-- YOUR ASSIGNMENT --
In one to three sentences, explain why the text on regular expressions below counts the letter A as an ordinary character but the punctuation mark . as a metacharacter.

-- PASSAGE FOR REVIEW --

==*==

Regular Expressions

Single Character Classes

[abc] a, b, or c (simple class)
[bcr]at matches cat
[^abc] Any character except a, b, or c (negation). [^ab] reads not a or b. it matches c and doesn't match a or b or ab
[^bcr]at matches hat
[a-zA-Z] a through z, or A through Z, inclusive (range)
[a-c] matches c
foo[1-5] matches foo4
foo[^1-5] matches foo6
[a-d[m-p]] a through d, or m through p: [a-dm-p] (union)
[0-4[6-8]] matches 6 or 8 but not 9 or 5
[a-z&&[def]] d, e, or f (intersection)
[0-9&&[345]] matches 5
[a-z&&[^bc]] a through z, except for b and c: [ad-z] (subtraction)
[a-z&&[^m-p]] a through z, and not m through p: [a-lq-z] (subtraction)
[0-9&&[^345]] matches 6

An ordinary character in a regular expression matches itself. A metacharacter is a special character that affects the way a pattern is matched. The letter A is an ordinary character. The punctuation mark . is a metacharacter that matches any single character.

Predefine Character Classes

. any character. Except \n newline
\d A digit: [0-9]
\D A non-digit: [^0-9]
\s A whitespace character: [ \t\n\x0B\f\r]
\S A non-whitespace character: [^\s]
\w A word character: [a-zA-Z_0-9]
\W A non-word character: [^\w]

pipe (OR operator) abc|def matches abc or def

\d matches 1
\w matches a
\w does not match !

Quantifiers

Quantifiers allow you to specify the number of occurrences to match against.

==*==

-- DATASET CONTENT --
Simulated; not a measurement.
{"fragment": "CHNH", "formula": "CH2N", "face": "Al₃Sc(111)", "about": "Part of a network of reactions for the thermal atomic layer deposition of Al3Sc on itself. The slab was cut from the crystal at rev-vdW-DF2's lattice (a = 4.094 Å), and is 7.3 Å thick, with its lowest 50% of atoms held and Al and Sc outermost. In rev-vdW-DF2 it had the lowest surface energy of 9 endings of 5 low-index faces that aren't polar, each in its smallest cell, at chemical potentials midway between those of the film's equilibria with its two neighbouring solids. In rev-vdW-DF2's tests of this slab with Cl, CO and an adatom, a finer k-mesh than the energies' moved an energy of adsorption by up to 0.03 eV (2.3%), a wider cell (where the site was the same) by 0.04 eV (2.8%), and more held layers by 0.11 eV (7.6%), where the percentages are of those energies' mean size.", "method": "Plane-wave PAW DFT. rev-vdW-DF2 made the structures and vibrations, from starts that learned potentials proposed, and r²SCAN+rVV10, optB88-vdW and RPBE are single points on those structures. optB88-vdW is close kin to rev-vdW-DF2, so their agreement shows little, and RPBE has no dispersion, so it binds large fragments too weakly. A star marks what is adsorbed. Each fragment is alone in its cell on a clean face, where a film that grows is crowded and rough. Energies are electronic, with no zero-point energy unless they say so. The slab is Al48Sc16, with its lowest 32 atoms held, in a cell of 1.16 nm² by 22.5 Å, with a dipole correction. Its k-mesh is 2×2 shifted for structures and 3×3 shifted for energies, which are extrapolated from a Gaussian smearing of 0.2 eV. Each energy had a search for lower electronic states. rev-vdW-DF2's also tested for a magnet, and the other methods have spin only where it found one. Free molecules and solids were relaxed in rev-vdW-DF2 too, in cells and meshes of their own, and each method has one cutoff for them and the slab. Atoms count as bonded within 1.22 times the sum of their covalent radii plus 0.1 Å, and hollows of different stacking aren't told apart.", "search": "The learned potential PET-MAD relaxed 40 starts, which were made by docking it at random sites. It then tried 16 changes to the lowest. Another learned potential relaxed 96 more starts. DFT relaxed 4 of the proposed structures.", "known_errors": ["Against 9 binding energies of H, O and small molecules on Ru, Rh and Ir, derived from measurements, the mean absolute error was 0.33 eV (29% of the mean size) in rev-vdW-DF2, 0.49 (43%) in r²SCAN+rVV10, 0.33 (29%) in optB88-vdW and 0.29 (25%) in RPBE. In rev-vdW-DF2, all of them were too strong. RPBE's error is mostly that of NH₃ and two alkanes, which it binds too weakly or not at all. In rev-vdW-DF2, 7 differences between them of over 0.2 eV (0.61 on average) were 25% off, and 100% had the right sign. So rev-vdW-DF2 missed our pass mark (0.2 eV and 25%, with differences under 50% off and 85% right in sign). Trends between faces are barely tested. No measured case had a halogen, a precursor or a large ligand, or was on Mo or a compound.", "A random 75 early fragments were searched again, about three times as hard and from another seed. In rev-vdW-DF2 that found a state over 0.1 eV lower (3% of a mean formation energy) in 6 of them, by at most 0.8 eV. The larger ones among them had had about 50 to 65 starts on PET-MAD, where later ones have 112."], "formation_energy_eV": {"reaction": "CH4(g) + NH3(g) → CHNH* + 2.5 H2(g)", "rev-vdW-DF2": 0.86, "r²SCAN+rVV10": 1.03, "optB88-vdW": 0.78, "RPBE": 1.65, "range": "0.87 eV, 81% of their mean size (0.25 eV without RPBE)", "signs": "agree"}, "in_rev-vdW-DF2": {"bonded": "C to 1 Al and 1 Sc; N to 1 Al and 1 Sc", "bonds_to_the_slab_Å": {"C1–Al(s)": [1.98], "C1–Sc(s)": [2.39], "N3–Al(s)": [1.94], "N3–Sc(s)": [2.32]}, "own_bonds_Å": {"C1–H2": 1.1, "C1–N3": 1.38, "N3–H4": 1.03}, "bader_charge_e": -1.52, "bader_charges_e": {"C1": -0.46, "H2": 0.03, "N3": -1.46, "H4": 0.36}, "work_function_eV": {"clean": 4.43, "with_it": 4.09}, "d_band_centre_of_the_bonded_atoms_when_clean_eV": 1.95, "largest_move_of_a_slab_atom_Å": 0.18, "wavenumbers_cm-1": "238 251 350 409 519 589 736 1087 1147 1297 2995 3345", "poses_and_their_eV_above_it_on_the_structures_mesh": [["C to 1 Al and 1 Sc; N to 1 Al and 1 Sc", 0.0], ["C to 1 Al and 1 Sc; N to 1 Al and 1 Sc", 0.02], ["C to 2 Al and 1 Sc; N to 1 Sc", 0.48], ["C to 2 Al and 1 Sc; N to 2 Al and 1 Sc", 0.48]], "structure_Å": "C1 0.00 0.00 1.44; H2 0.51 -0.27 2.38; N3 -0.66 1.21 1.41; H4 -0.62 1.80 2.26; Sc(s) 1.02 1.44 -0.17; Al(s) -0.39 -1.22 -0.07; Al(s) -1.96 1.47 -0.01"}, "run_times": ["a search for a fragment's poses with the learned potential PET-MAD (68 atoms): 157 s on 16 vCPUs (AMD EPYC).", "relaxations with a learned potential, and not DFT (68 atoms): 13 s on one shared H100.", "rev-vdW-DF2 relaxation of a slab, 5 runs (64 to 68 atoms): 17 to 151 s each on 16 vCPUs (AMD EPYC, Intel Xeon).", "rev-vdW-DF2 single point on a slab, with a search for lower electronic states, 3 runs (64 to 68 atoms): 12 to 181 s each on 16 vCPUs (AMD EPYC).", "r²SCAN+rVV10 single point on a slab, with a search for lower electronic states, 2 runs (64 to 68 atoms): 69 to 92 s each on 16 vCPUs (AMD EPYC).", "optB88-vdW single point on a slab, with a search for lower electronic states, 2 runs (64 to 68 atoms): 27 to 29 s each on 16 vCPUs (AMD EPYC).", "RPBE single point on a slab, with a search for lower electronic states, 2 runs (64 to 68 atoms): 25 to 35 s each on 16 vCPUs (AMD EPYC).", "rev-vdW-DF2 force constants of an adsorbate by finite differences in the DFT code (68 atoms): 309 s on 16 vCPUs (AMD EPYC)."]}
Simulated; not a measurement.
{"formula": "SrMg3SiN4", "space_group": "I4_1/a", "property": "relaxed structure and ground state", "method": {"name": "r²SCAN0", "program": "dft", "in_general": "The crystal is relaxed with density functional theory in a plane-wave PAW code, using r²SCAN0, a hybrid of r²SCAN with a quarter of exact exchange, with spin. DFT starts from a learned potential's guess (PET-MAD or PET-OMat) where that lies near the starting structure, and from the starting structure too where the guess goes far. A few collinear magnetic orders are tried wherever a moment survives, and the relaxation keeps the starting symmetry unless such an order lowers it. All this is at 0 K, for perfectly ordered crystals, without zero-point energy, spin–orbit coupling, a Hubbard U or long-range dispersion forces. Here r²SCAN relaxes each crystal first and searches its magnetic orders. r²SCAN0 then relaxes it again on a coarser k-mesh, and its energy is corrected to the usual mesh by the change that r²SCAN shows between the two. In HSE06, where we tested it, that leaves an error of about 2 meV per atom in an insulator, and up to 20 in a metal. Where both functionals give a crystal no moments and a gap of over 0.15 eV, and r²SCAN shows that the coarser mesh displaces its structure, that is corrected in the same way.", "caveats": ["Here k is in the reciprocal axes of the conventional cell. r²SCAN0 is meant for wide gaps. In our tests, those that it put under 5 eV were 0.8 eV too wide on average."]}, "structure": {"origin_choice": 2, "cell": {"a": 11.461, "c": 13.469}, "sites": [["Sr", "16f", 0.2394, 0.0102, 0.3233], ["Mg", "16f", 0.0039, 0.3906, 0.8204], ["Mg", "16f", 0.0217, 0.4105, 0.5603], ["Mg", "16f", 0.0264, 0.4047, 0.0622], ["Si", "16f", 0.0355, 0.427, 0.3066], ["N", "16f", 0.0441, 0.0957, 0.4172], ["N", "16f", 0.0531, 0.077, 0.2002], ["N", "16f", 0.08, 0.0749, 0.6856], ["N", "16f", 0.0933, 0.0864, 0.9482]], "relaxed_in": "r²SCAN0", "starting_structure": "a measured one from the Crystallography Open Database", "before_relaxation": {"space_group": "I4_1/a", "origin_choice": 2, "cell": {"a": 11.495, "c": 13.512}, "sites": [["Sr", "16f", 0.2409, 0.0068, 0.3196], ["Mg", "16f", 0.0063, 0.3931, 0.8193], ["Mg", "16f", 0.0213, 0.4104, 0.5607], ["Mg", "16f", 0.0249, 0.4056, 0.0623], ["Si", "16f", 0.0331, 0.4247, 0.3075], ["N", "16f", 0.0473, 0.0947, 0.4196], ["N", "16f", 0.0554, 0.0783, 0.1985], ["N", "16f", 0.0786, 0.0765, 0.6862], ["N", "16f", 0.0904, 0.0852, 0.9469]]}}, "values": {"volume_Å3_per_atom": 12.29, "density_g_per_cm3": 3.67, "formation_energy_eV_per_atom": -1.197, "band_gap_eV": 4.97, "least_direct_gap_eV": 5.33, "magnetic_order": "none"}, "measured": ["Measured at an unlisted temperature: a = 11.495 Å and c = 13.512 Å (Schmiechen et al., Chemistry of Materials, 2014; COD 4001936). The relaxed volume is 0.9% smaller. In the measured cell, the relaxed fractional coordinates put every atom within 0.07 Å of its measured place."], "notes_on_the_results": {"notes": ["Relaxed SrMg₃SiN₄: space group I4_1/a, 72 atoms in the primitive cell, 12.29 Å³ per atom, 3.67 g/cm³", "Neighbours: Sr has 8 N (7 at 2.63 to 2.94 and 1 at 3.39 Å), 7 Mg at 3.16 to 3.36 Å, 3 Si (1 at 3.19, 1 at 3.20 and 1 at 3.24 Å) and 2 Sr at 3.38 Å [3 more N at 3.69 to 3.79 Å]. Mg1 has 5 N (4 at 2.06 to 2.23 and 1 at 2.79 Å) and 1 Si at 2.74 Å. Mg2 has 4 N at 1.99 to 2.16 Å [MgN₄, with angles of 83 to 124°]. Mg3 has 4 N at 2.05 to 2.22 Å [MgN₄, with angles of 96 to 121°]. Si has 4 N (1 at 1.75, 1 at 1.76 and 2 at 1.77 Å) [SiN₄ tetrahedron, angles 104 to 116°]. N1 has 1 Si at 1.77 Å, 4 Mg (3 at 2.06 to 2.16 and 1 at 2.79 Å) and 2 Sr at 2.75 and 3.39 Å. N2, N3 and N4 have 1 Si at 1.75 to 1.77 Å, 3 Mg at 1.99 to 2.23 Å and 2 Sr at 2.63 to 2.94 Å. The shortest Mg–Mg distance is 2.66 Å and Mg–Si 2.67 Å.", "Formation energy: −1.197 eV per atom, from fcc Sr (space group Fm-3m, ferromagnetic in the lowest state that our search found in r²SCAN0, unlike the real metal), hcp Mg (space group P6_3/mmc), Si (space group Fd-3m) and N₂ molecules.", "Magnetism: no moments.", "r²SCAN had relaxed the crystal to 12.48 Å³ per atom.", "Band gap (r²SCAN0): 4.97 eV, indirect, from a point near k = (0, 0, 0.83) to Γ. The least direct gap is 5.33 eV, at a point near k = (0, 0, 0.17). On this structure r²SCAN's gap is 3.28 eV, and its least direct gap is 3.62 eV. Here k is in the reciprocal axes of the conventional cell. r²SCAN0 is meant for wide gaps. In our tests, those that it put under 5 eV were 0.8 eV too wide on average."]}, "run_times": {"this_calculation": ["The learned potential PET-MAD, first guess at the structure, which DFT may not use (72 atoms): 14 s on 4 vCPUs (AMD EPYC).", "r²SCAN single point, 2 runs (72 atoms): 40 s (4 k-points) and 64 s (16 k-points, spin-polarised) on 4 vCPUs (Intel Xeon).", "r²SCAN single point, 2 runs (72 atoms, 4×4×4 k-mesh): 27 to 38 s each on 16 vCPUs.", "r²SCAN relaxation (72 atoms, 16 k-points, 5 steps): 4 s on one H100 GPU.", "r²SCAN0 relaxation (72 atoms, 4 k-points, 5 steps): 2.4 min on 16 vCPUs (AMD EPYC).", "r²SCAN single point with band energies, 3 runs (72 atoms, 16 k-points): from 16 s (bands at 6 k-points) to 40 s (bands at 30 k-points) on 16 vCPUs, summing to 93 s.", "r²SCAN0 single point with band energies (72 atoms, 2×2×2 k-mesh, bands at 2 k-points): 42 s on 32 vCPUs (AMD EPYC).", "Together these used 1.8 vCPU-hours and 4 s of an H100."]}}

==*==

-- EXERCISE SOLUTION --
An ordinary character, such as the letter A, matches itself in a regular expression. A metacharacter is a special character that affects the way a pattern is matched, and the punctuation mark . does this by matching any single character.